Linn then expressed concern about setting a materiality standard at a point determined by the PTO, noting that the agency could set one threshold and then create another one a week later. Krevans acknowledged that it is “very, very difficult” for patent practitioners to have their conduct judged after the fact under different standards. Still, she said that applicants are held by the standard in place at the relevant time. Linn suggested that the current situation is due to the fact that inequitable conduct law has “drifted into the realm of the Patent Office’s duty to disclose and has drifted away from its roots” in the Supreme Court cases being discussed. Yes, but for a different reason than Mr. Whealan indicates, Krevans said, stressing that Keystone found the five patents unenforceable where possible prior use was not disclosed. The Supreme Court cases at issue here do not excuse the conduct in this case under a “but for” test, she said.
‘The Lynchpin of Our Patent System Is Disclosure.’
Bradford Badke of Ropes & Gray, New York, who split time with Krevans on behalf of defendant Becton, Dickinson, stressed that a “but for” test would result in severe underreporting and undermine the public interest.
“The lynchpin of our patent system is disclosure. We don’t have an opposition system like they have in Europe, and we depend on the duty of disclosure,” Badke said. He went on to argue that the “but for” test would encourage applicants to lie and deceive more often during patent prosecution.
While Mr.

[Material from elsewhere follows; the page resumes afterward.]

Zn4Te3S [P-43m], (110) surface / ML-r2SCAN meta-GGA / surface energy per unit area 0.31 J/m^2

Whealan argues that inequitable conduct should only apply in egregious cases, this is one of those cases, Badke insisted. If inequitable conduct is not found here, it would be hard to ever find it, he argued. Here, Badke noted that this case showed a strong motivation to deceive, strong knowledge of materiality, reliance on the submission by the examiner, and a patent issued. This is not a case where a lawyer was unaware of a reference, Badke said, insisting that “there was a plan” by Pope and Sanghera to withhold the EPO statements from the PTO.
Appreciating the Materiality of the Undisclosed Information.
In rebuttal, Whealan insisted that Pope and Sanghera may have had knowledge, but that they did not appreciate the importance of the withheld information. However, Moore cited the district court’s finding that Pope and Sanghera had knowledge and that they lacked credibility. While Pope and Sanghera had knowledge, there is “not a shred of evidence” that they appreciated that this public document was material, important information, and that they then decided not to disclose it, Whealan argued. When Bryson asked if the district court found a specific intent to deceive, Whealan pointed to Linn’s dissenting opinion, which said that there was an honest dispute as to whether over whether Pope and Sanghera had a good faith belief that this information was material. “They thought it was cumulative,” Whealan argued.
When Dyk asked if the “but for” test was met here, Whealan said no, emphasizing that the undisclosed information did not go to the reason the patent was granted. The prior art was in front of the examiner, who allowed the patent, he said. “This was a characterization of the prior art” that neither the district nor this court relied on to invalidate the patent, Whealan said.
Further, he argued that adopting a Rule 56(b)(2) standard would lead other infringement defendants to endlessly search “an unlimited amount of information that is not disclosed” in attempts to have patents held unenforceable. That should not be the result, and this inequitable conduct ruling should be overturned, Whealan concluded.